Using AWS S3 for data storage

Within our workflows, you may need access to AWS S3 for both data storage and retrieval which means you will need to set your AWS credentials within the R runtime environment. The cori.db::set_aws_credentials function can be used to do this. The following example is of using DuckDB to pull data from both a public and a private S3 bucket (i.e., repository/store), the latter requiring credentials (redacted as “###”) for an AWS IAM user account that has read access to the bucket (to learn more about DuckDB see Arrow & DuckDB):

library(DBI)
library(cori.db)
library(duckdb)

Sys.getenv("AWS_ACCESS_KEY_ID")
Sys.getenv("AWS_SECRET_ACCESS_KEY")

# DuckDB example:
con <- DBI::dbConnect(duckdb::duckdb(), dbdir = "data/erc_sample.duckdb")
duckdb::dbSendQuery(con, "INSTALL json;")
duckdb::dbSendQuery(con, "LOAD json;")
duckdb::dbSendQuery(con, "INSTALL httpfs;")
duckdb::dbSendQuery(con, "LOAD httpfs;")
duckdb::dbSendQuery(con, "INSTALL aws;")
duckdb::dbSendQuery(con, "LOAD aws;")


# Select data from public S3 bucket to local data.frame
erc_sample <- DBI::dbGetQuery(con, "SELECT * FROM read_json_auto('s3://erc-public/test/erc_sample.json')")
nrow(erc_sample)
# [1] 316815

# Select data from *non-public S3 bucket to local data.frame *without S3 credentials
usa_spending <- DBI::dbGetQuery(con, "SELECT * FROM read_csv('s3://usaspending-data/usaspending_api_pull.csv')")
# Error:
#   HTTP Error: HTTP GET error on 'https://usaspending-data.s3.amazonaws.com/usaspending_api_pull.csv' (HTTP 403)

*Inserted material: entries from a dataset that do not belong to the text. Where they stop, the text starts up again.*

Simulation summary

Mn3Ti2N5 (space group I4/mmm); r²SCAN; volume per atom: 9.4 Å³/atom
KAg(CN)2 (space group P-31c); r²SCAN; volume per atom: 22.7 Å³/atom [experiment: volume = 23.02 Å³/atom (diffraction)]
RaRhCu (space group Imma); GGA-PBEsol; volume per atom: 20.1 Å³/atom
EuICl (space group Pmmn); r²SCAN+rVV10; volume per atom: 39.3 Å³/atom
Mg8Ni7RuRh8In8 (space group I-4m2); r²SCAN; volume per atom: 15.1 Å³/atom
TlBa22BiTh8S56 (space group Cm); r²SCAN+rVV10; volume per atom: 28.2 Å³/atom
W4Sb3As3Te2Se6 (space group P3); r²SCAN+rVV10; volume per atom: 26.1 Å³/atom
Ti4Os5Ge (space group R-3m); r²SCAN; volume per atom: 14.4 Å³/atom
BiAu3O6 (space group R3m); r²SCAN; volume per atom: 16.4 Å³/atom
Na2Zr6O6N3 (space group P-31m); r²SCAN; volume per atom: 13.0 Å³/atom
NiV2O6 (space group Pmc2_1); r²SCAN+U; volume per atom: 12.4 Å³/atom [experiment: NiV2O6 (P-1): volume = 10.88 Å³/atom (diffraction)]
KBa3BiZn2Ge3O14 (space group P2_1); r²SCAN; volume per atom: 16.8 Å³/atom
Ca2InThTe4 (space group I4/mmm); r²SCAN+rVV10; volume per atom: 32.6 Å³/atom
HgCdP8 (space group P-1); r²SCANh; volume per atom: 21.0 Å³/atom
CsK3LaBi3S8 (space group R-3m); r²SCAN; volume per atom: 29.0 Å³/atom
NaTi4Ta14Re16Bi4 (space group P4/mmm); r²SCAN; volume per atom: 18.1 Å³/atom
When Dy3MgIn (010) (Cmcm) is calculated with r2SCAN meta-GGA, the surface energy is 1.17 J/m².
When YVFe11 (Imm2) is calculated with r2SCAN meta-GGA, the energy of formation is -0.03 eV per atom.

Compound, Symmetry, Functional, Result
InCu4Sc5, No. 123, DFT-r2SCAN, unscreened free-electron (Drude) plasma energy 4.64 eV; minimum unscreened ħω_p over polarizations 4.10 eV; ħω of the lowest plasmon 12.93 eV; plasmonic figure of merit −ε′/ε″ at 633 nm 0.04; solar absorptivity of the opaque material 45 %; luminous transmittance of a 10 nm thick film 41 %
LiFe6Ge5, R-3m, DFT-r2SCAN, unscreened free-electron (Drude) plasma energy 2.22 eV; minimum unscreened ħω_p over polarizations 1.76 eV; ħω of the lowest plasmon 18.31 eV; solar absorptivity of the opaque material 45 %; luminous transmittance of a 10 nm thick film 22 %; width of the hyperbolic region 0.00 eV
NiVZr2, No. 123, DFT-r2SCAN, unscreened free-electron (Drude) plasma energy 3.09 eV; minimum unscreened ħω_p over polarizations 2.81 eV; ħω of the lowest plasmon 11.13 eV; plasmonic figure of merit −ε′/ε″ at 633 nm 0.08; solar absorptivity of the opaque material 42 %; luminous transmittance of a 10 nm thick film 24 %
Ga2Pt2Y, No. 129, DFT-r2SCAN, unscreened free-electron (Drude) plasma energy 4.30 eV; minimum unscreened ħω_p over polarizations 2.71 eV; ħω of the lowest plasmon 14.19 eV; plasmonic figure of merit −ε′/ε″ at 633 nm 0.46; solar absorptivity of the opaque material 38 %; luminous transmittance of a 10 nm thick film 36 %
ZrPt2Si, No. 63, DFT-r2SCAN, unscreened free-electron (Drude) plasma energy 3.57 eV; minimum unscreened ħω_p over polarizations 2.54 eV; ħω of the lowest plasmon 19.64 eV; solar absorptivity of the opaque material 50 %; luminous transmittance of a 10 nm thick film 17 %; width of the hyperbolic region 0.00 eV
AgAuTe2, P4/mmm, DFT-r2SCAN, unscreened free-electron (Drude) plasma energy 7.56 eV; minimum unscreened ħω_p over polarizations 7.50 eV; ħω of the lowest plasmon 6.99 eV; plasmonic figure of merit −ε′/ε″ at 633 nm 0.89; solar absorptivity of the opaque material 27 %; luminous transmittance of a 10 nm thick film 43 %
Pt5Ni4, No. 139, DFT-r2SCAN, unscreened free-electron (Drude) plasma energy 5.47 eV; minimum unscreened ħω_p over polarizations 5.28 eV; plasmonic figure of merit −ε′/ε″ at 633 nm 0.84; solar absorptivity of the opaque material 26 %; luminous transmittance of a 10 nm thick film 20 %; width of the hyperbolic region 0.00 eV
Y2MgPd3, P-3m1, DFT-r2SCAN, unscreened free-electron (Drude) plasma energy 4.64 eV; ħω of the lowest plasmon 11.36 eV; plasmonic figure of merit −ε′/ε″ at 633 nm 1.7; solar absorptivity of the opaque material 31 %; luminous transmittance of a 10 nm thick film 56 %; width of the hyperbolic region 0.00 eV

# Initilialize S3 credentials (this only needs to be done once for a given project)
cori.db::set_aws_credentials(keyID = "###", accesKey = "###")

# Configure duckdb connection with current credentials
duckdb::dbSendQuery(con, "CREATE OR REPLACE SECRET s3_secret (
    TYPE S3,
    PROVIDER CREDENTIAL_CHAIN,
    CHAIN 'env;config'
);")

# Select data from *non-public S3 bucket to local data.frame
usa_spending <- DBI::dbGetQuery(con, "SELECT * FROM read_csv('s3://usaspending-data/usaspending_api_pull.csv')")
nrow(usa_spending)
# [1] 1129824

DBI::dbDisconnect(con)

These are the steps for creating a new (private) S3 bucket:

To create a new bucket use the create bucket orange button.

Naming convention of bucket:

for project do: pro-<NAME_OF_PROJECT>, example: proj-rwjf
for data used in multiple project: <NAME_OF_PROJECT>-data, example: puma-data

(⚠️ no uppercase, see here)

We keep the default values and press create bucket at the bottom of the page (UX can change a bit over time).

Inside the bucket use the upload button top open a new web page were you can drag and drop the file you need to upload
Do not forget to click the upload button at the bottom of this page (it will open a new page with the status of the upload).